In Brief: August 26, 2014

Congaree National Park managers set out a new proposal Monday for the management of the park’s extensive wild hog population, The State reports.

Through an 86-page environmental assessment entitled “Draft Management Plan for Non-native Wild Pigs within Congaree National Park,” the National Park Service officially called for measures to actively control the increasing native environmental damage caused by the invasive hogs.

The document related, in detail, the possible environmental effects from two proposed options, either implementing a plan for wild pig management or continuing inactivity and allowing the population to remain unchecked. The management plan, supported by the Park Service, may include increased hunting of the pigs by federal officials, though no public hunting is planned at this time.

— Davis Klabo, Assistant News Editor

The Columbia Housing Authority announced that it will be accepting applications once again for its popular Section-8 housing assistance program, The State reported.

Section-8 functions as a “rental assistance program” for low-income persons and families, using federal funds to help pay for them to rent homes in the private market, according to the program’s web page.

Participants in the program pay 30 percent of their adjusted gross income for rent and utilities, with the remaining balance paid for by CHA. The program was so popular that its waiting list was closed last year due to oversaturation, and remains closed.

However, CHA is offering interested housing applicants a chance to enter a limited time lottery program to join the program. The lottery begins on Sept. 15 and closes Sept. 19. Applications can only be made online, and will be chosen at random.

CHA estimates it could take three to four years to serve all of the 2,000 individuals and families who will be chosen by the lottery.

— Davis Klabo, Assistant News Editor

The Columbia Police drug analyst implicated in an internal investigation last week resigned Monday, The State reported.

Columbia Police and 5th Circuit Court review found that Brenda Frazier, who reportedly failed to follow standard procedure while performing drug tests, may have participated in over 1,000 cases.
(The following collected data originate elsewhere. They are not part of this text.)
Si 9.74 7.282 8.937
Si 6.03 9.64 8.88
Si 3.673 6.725 9.137
O 5.212 6.686 9.605
O 9.838 8.743 9.631
O 3.961 2.773 9.682
O 7.811 1.664 9.829
O 2.99 5.373 9.786
O 2.779 7.923 9.782
O 4.806 10.182 9.825
O 7.058 8.934 9.896
O 9.793 6.079 9.987
O 1.852 1.589 10.251
Si 9.351 1.744 10.294
Si 8.847 4.726 10.268
O 7.196 5.014 10.307
O 9.572 3.271 10.749
Si 6.03 5.974 10.861
Si 3.129 2.295 10.986
Si 9.938 9.338 11.144
O 9.843 0.48 11.214
Si 3.237 5.18 11.424
Si 2.35 8.067 11.378
Si 4.576 10.188 11.448
Si 7.082 8.692 11.518
O 2.654 3.685 11.67
O 4.839 5.182 11.662
O 0.886 8.736 11.655
O 3.957 1.169 11.802
O 6.58 7.185 11.773
O 2.522 6.545 12.005
O 8.629 8.857 11.981
O 3.441 9.131 11.963
O 8.954 5.116 12.071
O 6.001 9.78 12.117
O 0.359 3.702 13.74
Mo 9.582 4.983 13.749
O 3.568 3.036 13.977
Li 2.432 10.412 14.269
O 10.436 6.438 14.365
O 7.752 7.128 14.45
O 8.438 4.29 14.8
Hf 1.639 3.116 15.246
O 5.882 2.168 15.309
Mo 4.676 3.425 15.337
O 5.604 4.879 15.286
O 1.697 9.186 15.346
O 2.307 1.288 15.531
O 2.809 4.613 15.685
O 9.199 9.148 15.792
O 6.328 9.196 15.818
Hf 0.358 7.835 15.925
Mo 7.644 7.945 15.947
Li 7.627 2.65 16.011
O 0.897 3.542 17.038
O 6.825 6.706 17.089
O 9.177 7.113 17.083
Hf 2.227 10.402 17.087
O 1.173 6.441 17.211
O 4.346 3.467 17.258
O 3.451 8.601 17.3
O 4.218 0.684 17.41
O 0.431 0.928 17.394
O 7.692 1.033 17.416
O 7.624 3.867 17.469
Hf 2.457 4.904 17.722
O 0.72 8.97 17.671
Hf 6.031 10.256 17.665
Hf 5.957 4.891 17.844
O 4.181 6.105 17.835
Li 9.394 4.718 17.875
O 7.615 9.025 17.994
Hf 9.415 10.053 17.965
Mo 3.819 7.74 18.819
Hf 0.68 2.252 18.948
Hf 4.166 2.088 18.984
Hf 7.737 2.4 19.003
Hf 7.938 7.253 18.986
O 5.35 8.653 19.008
O 9.534 3.316 19.123
O 2.485 3.367 19.081
Hf 0.621 7.401 19.068
O 2.401 0.819 19.229
O 5.853 3.345 19.238
O 5.957 0.821 19.41
O 9.535 6.041 19.42
O 2.334 6.088 19.447
O 9.517 8.626 19.446
O 9.418 0.846 19.478
O 6.351 5.972 19.461
O 2.433 8.541 19.586
O 0.72 1.954 21.096
O 4.222 1.952 21.094
O 7.722 1.951 21.094
O 0.721 7.204 21.104
O 4.22 7.202 21.098
O 7.725 7.201 21.101
O 0.723 4.678 21.296
O 4.222 4.678 21.294
O 7.724 4.676 21.294
O 0.723 9.927 21.293
O 4.223 9.926 21.291
O 7.727 9.925 21.293
Hf 2.473 0.541 21.579
Hf 5.976 0.539 21.578
Hf 9.474 0.541 21.58
Hf 2.473 5.792 21.587
Hf 5.974 5.79 21.585
Hf 9.473 5.792 21.588
Hf 0.722 3.204 22.682
Hf 4.222 3.202 22.68
Hf 7.723 3.202 22.68
Hf 0.723 8.457 22.686
Hf 4.224 8.455 22.682
Hf 7.725 8.454 22.684
O 2.475 1.91 23.049
O 5.973 1.91 23.048
O 9.47 1.909 23.053
O 9.473 4.35 23.11
O 2.472 4.351 23.11
O 5.973 4.351 23.108
O 2.478 7.161 23.058
O 5.971 7.162 23.053
O 9.471 7.159 23.062
O 2.473 9.603 23.106
O 5.975 9.603 23.105
O 9.475 9.601 23.109

A slab (Hf24Li4Mo4O110Si24), relaxed in r2SCAN:
166
Lattice="10.5 0 0 0 10.5 0 0 0 29" pbc="T T F"
O 0.461 9.756 5.13
O 0.655 1.933 5.236
O 9.621 7.134 5.325
O 3.019 0.403 5.563
O 9.746 4.379 5.629
Si 1.363 0.512 5.739
Si 9.87 8.713 5.824
O 8.379 9.39 5.814
Si 10.28 2.947 6.22
O 5.738 10.232 6.243
Si 9.252 5.818 6.273
Si 4.124 10.233 6.62
O 7.651 5.815 6.679
O 3.642 8.702 6.681
O 8.962 2.128 6.758
O 4.944 6.432 6.757
Si 7.14 9.61 6.871
O 2.16 6.698 7.22
O 0.056 8.493 7.277
O 1.25 0.537 7.356
Si 3.674 7.267 7.392
O 0.745 3.134 7.536
Si 6.43 6.566 7.471
O 6.796 8.162 7.534
O 10.139 5.967 7.629
Si 0.728 7.141 7.872
O 7.773 0.113 7.984
O 4.055 0.388 8.114
Si 8.644 1.46 8.21
Si 0.999 1.764 8.393
O 10.053 1.309 9.046
O 6.143 5.999 8.993
O 3.961 7.389 8.987
O 7.787 2.509 9.196
O 2.146 2.06 9.423
O 1.033 7.341 9.434
Si 4.226 10.171 9.61
O 5.347 9.065 9.908
Si 5.354 7.235 9.95
O 2.781 9.544 10.12
O 9.275 7.94 10.536
O 4.266 1.014 10.605
Si 7.716 3.133 10.698
Si 2.851 1.774 10.824
Si 0.275 7.461 10.824
O 6.758 7.399 10.92
O 9.134 3.886 11.063
O 6.483 4.143 11.055
O 4.708 6.226 11.173
Si 7.978 8.224 11.443
O 2.974 3.19 11.541
O 0.263 6.001 11.524
O 7.762 9.817 11.482
Si 2.17 9.683 11.592
O 1.792 0.81 11.698
O 7.514 1.923 11.757
O 0.98 8.605 11.771
Si 5.601 5.152 11.969
Si 10.059 4.686 12.127
Si 7.976 0.566 12.458
O 0.735 3.687 12.695
Li 0.331 1.659 12.77
O 3.196 9.512 12.857
O 4.539 4.379 12.998
O 8.326 7.678 12.98
O 9.37 0.629 13.179
Mo 2.639 4.086 13.181
O 6.556 5.686 13.243
O 9.133 5.156 13.382
O 2.312 5.705 13.469
O 6.776 0.238 13.649
Si 8.007 6.271 13.717
Si 2.823 9.75 14.41
Li 10.074 10.056 14.459
O 1.4 0.015 14.578
Li 5.366 4.862 14.617
O 5.923 8.335 14.613
O 2.658 3.123 14.7
O 2.968 8.31 15.148
O 0.166 2.293 15.154
Mo 6.808 9.791 15.18
O 3.698 0.33 15.318
O 7.964 6.452 15.343
O 5.716 3.129 15.464
O 8.383 9.247 15.474
O 7.474 1.146 15.886
Hf 2.118 1.492 15.908
O 8.359 3.959 15.933
Hf 4.579 7.771 16.043
O 0.378 5.052 16.143
O 4.795 5.83 16.099
Mo 10.243 3.389 16.447
Mo 7.026 2.739 16.458
O 5.669 9.659 16.802
O 0.956 0.463 17.217
Hf 8.164 5.876 17.185
O 1.169 3.013 17.488
O 3.35 1.86 17.698
O 9.129 2.293 17.71
O 6.639 4.323 17.808
O 9.813 7.059 17.795
O 3.602 7.39 17.805
O 6.485 6.938 17.851
O 6.264 1.762 17.971
O 2.84 4.85 18.082
Hf 4.776 5.518 18.135
O 9.592 4.654 18.189
Hf 0.927 5.559 18.238
Hf 4.678 0.432 18.293
Li 8.45 0.509 18.482
Si 1.3 0.23 18.744
O 2.777 9.988 18.774
O 8.082 9.22 19.05
Hf 2.78 3.11 19.316
O 0.309 9.7 19.432
O 4.668 3.988 19.538
Hf 6.586 8.045 19.549
Hf 9.708 8.093 19.502
O 4.979 9.28 19.51
Hf 6.467 2.978 19.648
Hf 9.589 3.113 19.613
Hf 3.195 8.149 19.568
O 1.286 7.027 19.704
O 1.329 1.511 19.795
O 1.024 4.175 19.771
O 4.728 1.462 20.008
O 8.168 1.56 20.035
O 4.717 6.716 19.971
O 8.019 4.107 20.102
O 8.169 6.823 20.066
O 9.931 7.915 21.65
O 2.926 2.664 21.654
O 6.428 2.665 21.654
O 9.929 2.663 21.657
O 2.929 7.914 21.652
O 6.432 7.916 21.651
O 2.928 0.137 21.847
O 6.431 0.139 21.848
O 2.929 5.388 21.849
O 6.427 5.387 21.849
O 9.928 0.136 21.85
O 9.926 5.387 21.851
Hf 1.178 1.251 22.138
Hf 4.679 1.252 22.136
Hf 8.18 1.252 22.139
Hf 1.178 6.501 22.134
Hf 4.678 6.503 22.135
Hf 8.176 6.501 22.137
Hf 2.928 3.915 23.239
Hf 6.426 3.915 23.238
Hf 9.927 3.915 23.24
Hf 2.928 9.165 23.236
Hf 6.429 9.166 23.236
Hf 9.928 9.163 23.238
O 1.178 2.619 23.611
O 4.678 2.619 23.609
O 8.179 2.62 23.611
O 1.178 7.869 23.605
O 4.68 7.871 23.606
O 8.178 7.87 23.607
O 1.178 5.061 23.662
O 4.678 5.061 23.663
O 8.174 5.061 23.665
O 1.179 10.31 23.664
O 4.678 10.311 23.661
O 8.178 10.312 23.666

A slab (Hf24Li4Mo4O110Si24), relaxed in r2SCAN:
166
Lattice="10.5 0 0 0 10.5 0 0 0 29" pbc="T T F"
O 3.448 8.718 5.078
O 0.634 7.739 5.233
O 6.03 9.548 5.208
O 8.596 8.468 5.566
O 4.009 0.845 5.674
O 7.993 0.663 5.839
Si 2.166 7.961 5.804
Si 4.506 9.771 5.789
O 9.42 3.087 5.958
O 9.349 5.873 6.049
O 2.666 6.396 6.03
Si 7.485 9.611 5.981
O 3.148 3.468 6.142
Si 9.773 7.464 6.122
O 10.472 0.589 6.224
Si 9.185 1.55 6.517
Si 3.411 1.947 6.737
Si 2.521 4.906 6.738
Si 9.834 4.478 6.763
O 0.948 4.583 6.912
O 1.863 9.152 6.918
Si 1.078 0.036 7.28
O 2.069 1.305 7.395
O 4.611 9.432 7.387
O 7.209 9.273 7.544
O 10.144 7.732 7.699
O 4.399 2.02 8.034
O 8.902 1.745 8.118
O 3.348 5.159 8.095
O 9.188 4.302 8.252
Si 5.838 8.989 8.341
O 0.243 10.16 8.619
O 5.655 7.423 8.73
Si 4.475 6.133 8.958
Si 10.474 8.602 9.023
Si 9.336 2.95 9.161
O 5.531 5.12 9.609
Si 4.306 2.223 9.677
O 0.388 2.965 9.698
O 1.288 7.991 9.725
O 5.746 9.822 9.687
O 5.804 2.61 10.052
O 3.019 3.172 10.093
O 3.456 6.679 10.057
O 9.283 8.429 10.094
O 8.372 2.913 10.413
O 7.874 6.197 10.398
O 4.021 0.933 10.66
Si 2.502 7.747 10.734
Si 1.548 3.256 10.799
Si 6.47 5.528 10.87
Si 4.679 9.993 10.885
O 3.332 9.087 11.005
Si 8.787 7.302 11.139
Si 6.952 2.722 11.215
O 1.343 4.693 11.584
O 5.695 6.722 11.686
O 6.692 4.256 11.81
O 1.411 2.123 11.946
O 9.983 6.54 11.887
O 5.57 9.423 12.124
O 1.967 7.21 12.189
O 7.877 8.081 12.248
O 6.957 1.582 12.261
Si 6.282 8.016 12.428
Si 0.882 5.985 12.451
Si 1.5 1.647 13.465
Li 2.134 9.084 13.7
O 1.155 0.138 13.805
Li 6.993 0.875 13.844
O 5.91 7.76 14.01
O 2.909 2.139 14.132
O 0.752 5.806 14.066
O 4.574 0.076 14.245
O 0.357 2.412 14.446
O 5.356 2.615 14.538
Si 4.169 1.497 14.885
O 3.367 8.639 15.203
Mo 5.13 8.925 15.177
O 7.768 1.959 15.443
O 7.269 4.652 15.419
O 6.593 10.043 15.62
O 9.411 10.349 15.577
Mo 0.087 1.154 15.778
Mo 6.493 3.206 15.852
Mo 0.531 5.745 15.977
O 9.813 4.637 16.281
O 2.092 4.869 16.264
O 10.34 7.424 16.283
O 1.572 0.621 16.387
O 4.179 1.302 16.492
Li 6.145 5.937 16.464
O 5.394 7.933 16.636
Li 2.384 9.406 16.744
O 5.124 4.163 16.754
Hf 7.86 0.446 16.976
O 9.719 1.868 17.255
O 6.67 2.138 17.643
Hf 3.383 4.211 17.752
O 3.442 6.191 18.109
O 0.669 6.158 18.187
O 1.148 9.269 18.166
O 3.777 9.383 18.201
O 8.875 9.643 18.195
O 6.409 10.019 18.201
O 1.637 2.938 18.27
O 6.362 6.282 18.3
Hf 10.17 8.012 18.323
Hf 4.71 0.716 18.397
Hf 4.781 7.6 18.63
O 4.358 2.661 18.879
Hf 10.086 2.703 19.203
O 8.412 4.094 19.319
O 8.453 1.419 19.606
Hf 6.827 2.687 19.71
O 8.535 7.643 19.654
Hf 7.476 5.865 19.81
Hf 1.915 6.085 19.777
Hf 2.247 9.397 19.79
Hf 7.509 9.553 19.803
O 3.268 0.649 19.905
O 3.115 4.494 19.859
Hf 2.514 2.526 20.007
O 3.259 7.705 20.094
O 5.945 0.88 20.24
O 0.67 1.31 20.225
O 0.668 7.91 20.249
O 6.003 8.112 20.221
O 0.539 4.28 20.3
O 6.04 4.464 20.338
O 1.847 2.692 21.914
O 7.097 2.682 21.915
O 1.849 6.18 21.908
O 7.098 6.184 21.912
O 1.849 9.683 21.913
O 7.099 9.678 21.914
O 4.572 2.681 22.107
O 9.82 2.686 22.105
O 4.574 6.181 22.105
O 9.823 6.184 22.101
O 4.573 9.68 22.105
O 9.825 9.686 22.107
Hf 0.437 0.937 22.397
Hf 5.688 0.931 22.398
Hf 0.44 4.435 22.395
Hf 5.688 4.433 22.397
Hf 0.44 7.932 22.392
Hf 5.691 7.93 22.398
Hf 3.103 2.683 23.496
Hf 8.354 2.683 23.498
Hf 3.104 6.18 23.493
Hf 8.357 6.181 23.495
Hf 3.105 9.68 23.495
Hf 8.355 9.681 23.496
O 1.811 0.938 23.867
O 4.251 0.929 23.92
O 7.06 0.932 23.867
O 9.501 0.934 23.923
O 1.812 4.438 23.87
O 4.253 4.431 23.921
O 7.063 4.435 23.867
O 9.504 4.433 23.92
O 1.813 7.932 23.864
O 4.253 7.93 23.921
O 7.064 7.933 23.871
O 9.505 7.931 23.917

A slab (Hf24Li4Mo4O110Si24), relaxed in r2SCAN:
166
Lattice="10.5 0 0 0 10.5 0 0 0 29" pbc="T T F"
O 6.463 9.793 5.244
O 0.962 0.732 5.297
O 8.982 10.395 5.304
O 3.79 0.089 5.525
O 9.45 2.54 5.545
O 8.366 7.775 5.482
O 7.145 3.904 5.625
Si 7.912 9.303 5.823
Si 9.97 1.032 5.905
O 9.337 5.275 5.854
O 4.889 5.607 5.928
O 4.597 8.189 5.972
Si 5.062 9.721 6.082
Si 2.286 0.317 6.161
O 4.737 3.018 6.168
Si 8.681 3.822 6.192
Si 5.747 4.28 6.359
Si 9.066 6.73 6.536
Si 4.341 6.861 6.833
O 0.046 7.358 6.867
O 1.889 9.407 6.873
O 2.49 1.681 7.035
O 2.732 6.909 7.178
Si 3.699 2.698 7.357
Si 1.471 7.931 7.43
O 9.979 0.842 7.521
O 7.829 9.237 7.456
O 5.452 10.163 7.621
O 8.748 3.639 7.812
O 8.011 6.479 7.796
O 3.157 4.156 7.898
O 6.177 4.528 7.91
O 5.326 6.929 8.142
O 0.675 4.201 8.536
Si 6.609 5.971 8.517
Si 6.807 9.943 8.511
O 4.516 2.015 8.576
O 7.575 0.856 8.849
Si 9.202 0.938 8.938
O 1.165 8.256 8.999
Si 9.725 3.75 9.082
Si 2.181 4.166 9.182
O 9.66 2.274 9.744
O 9.728 10.135 9.688
O 6.641 9.081 9.844
Si 3.641 1.659 9.949
O 2.396 2.735 9.963
Si 0.038 8.819 10.025
O 9.363 4.89 10.148
O 2.657 5.401 10.118
O 6.766 5.864 10.109
O 3.073 0.117 10.209
O 9.437 7.649 10.2
Si 9.678 6.242 10.977
O 3.008 7.918 11.078
O 4.615 2.069 11.168
Si 2.344 6.431 11.349
Si 2.602 9.496 11.343
O 0.712 6.356 11.41
O 0.907 9.289 11.355
Si 6.648 9.127 11.487
Si 6.938 6.185 11.686
O 5.418 10.132 11.859
O 6.277 7.619 11.981
O 8.528 6.2 12.115
Si 5.509 1.214 12.239
O 7.984 9.662 12.174
O 6.995 1.751 12.363
O 6.357 4.972 12.608
O 2.826 5.853 12.783
O 2.728 10.023 12.85
Li 3.659 3.238 13.035
O 10.391 1.016 13.211
Hf 8.427 0.723 13.413
O 4.71 1.498 13.605
O 8.837 3.172 13.695
Hf 0.735 9.529 13.713
O 2.268 2.249 13.75
O 1.145 7.587 13.87
Mo 7.416 4.27 14.046
O 0.743 4.839 13.979
Si 1.771 6.091 14.099
Hf 0.44 2.869 14.188
O 9.443 9.465 14.586
Mo 3.327 0.8 14.722
O 6.346 3.397 15.024
O 7.88 5.63 14.98
O 7.722 0.828 15.196
O 1.74 10.402 15.179
O 2.601 6.019 15.467
O 4.335 10.052 15.457
O 3.506 1.978 16.01
O 0.131 2.499 16.016
Li 7.513 7.09 16.212
O 6.675 8.916 16.232
Hf 8.486 9.78 16.362
Li 7.146 2.205 16.555
O 1.55 8.028 17.066
O 10.459 10.45 17.256
Hf 2.813 6.26 17.432
Hf 5.154 9.335 17.4
O 8.361 3.394 17.528
O 8.674 8.002 17.485
O 4.289 7.563 17.604
O 5.116 3.584 17.716
O 2.751 4.188 17.706
O 8.205 0.779 17.764
Mo 1.438 9.585 17.849
O 3.135 10.306 17.848
Hf 10.044 2.117 17.872
Hf 3.554 1.941 18.049
O 5.397 0.839 18.208
O 1.566 1.924 18.534
O 10.449 3.908 18.871
O 6.684 5.413 19.04
O 1.639 6.079 19.065
O 6.39 9.147 19.076
Mo 5.373 4.186 19.324
Hf 8.441 4.157 19.318
Hf 8.015 7.848 19.332
Hf 1.833 4.127 19.434
Hf 7.203 0.692 19.455
O 1.152 9.212 19.486
O 6.483 2.768 19.802
O 4.093 5.443 19.802
O 8.937 2.17 19.871
O 3.789 2.792 19.866
O 9.033 6.086 19.899
O 8.812 9.519 19.924
Li 1.114 7.452 20.184
O 2.489 0.678 21.537
O 7.742 0.684 21.523
O 2.49 4.168 21.544
O 7.742 4.18 21.523
O 2.492 7.666 21.537
O 7.744 7.678 21.521
O 5.013 0.68 21.721
O 10.267 0.68 21.733
O 5.015 4.178 21.727
O 10.268 4.178 21.736
O 5.016 7.676 21.717
O 10.27 7.681 21.728
Hf 3.895 2.428 22.023
Hf 9.152 2.43 22.015
Hf 3.897 5.926 22.022
Hf 9.153 5.93 22.011
Hf 3.899 9.426 22.014
Hf 9.154 9.43 22.012
Hf 1.235 0.676 23.124
Hf 6.483 0.681 23.106
Hf 1.233 4.175 23.128
Hf 6.486 4.181 23.108
Hf 1.234 7.675 23.122
Hf 6.486 7.679 23.103
O 2.526 2.42 23.501
O 5.334 2.43 23.542
O 7.773 2.434 23.48
O 0.082 5.93 23.548
O 2.525 5.925 23.496
O 5.335 5.933 23.542
O 7.774 5.934 23.475
O 0.083 9.428 23.549
O 2.526 9.421 23.485
O 5.335 9.43 23.536
O 7.773 9.431 23.473
O 0.083 2.427 23.552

According to Columbia Police Chief Skip Holbrook, Frazier’s tests were used as critical evidence in 188 criminal drug cases, cases that may now need to be reviewed.

Frazier was the only chemist working in the Columbia Police drug analysis lab during the vast majority of her tenure.

Police drug labs are usually run by at least two chemists, Holbrook said, allowing for in-house peer review and supervision.

Frazier initially sought review from other sources, particularly labs from Lexington County, Aiken County, and Orangeburg. When those labs stopped working with Frazier in February, she was not held to any standard.

As a result, Frazier’s testimonies as to the weight and substance of a drug, key facts in a sentencing, may have been compromised.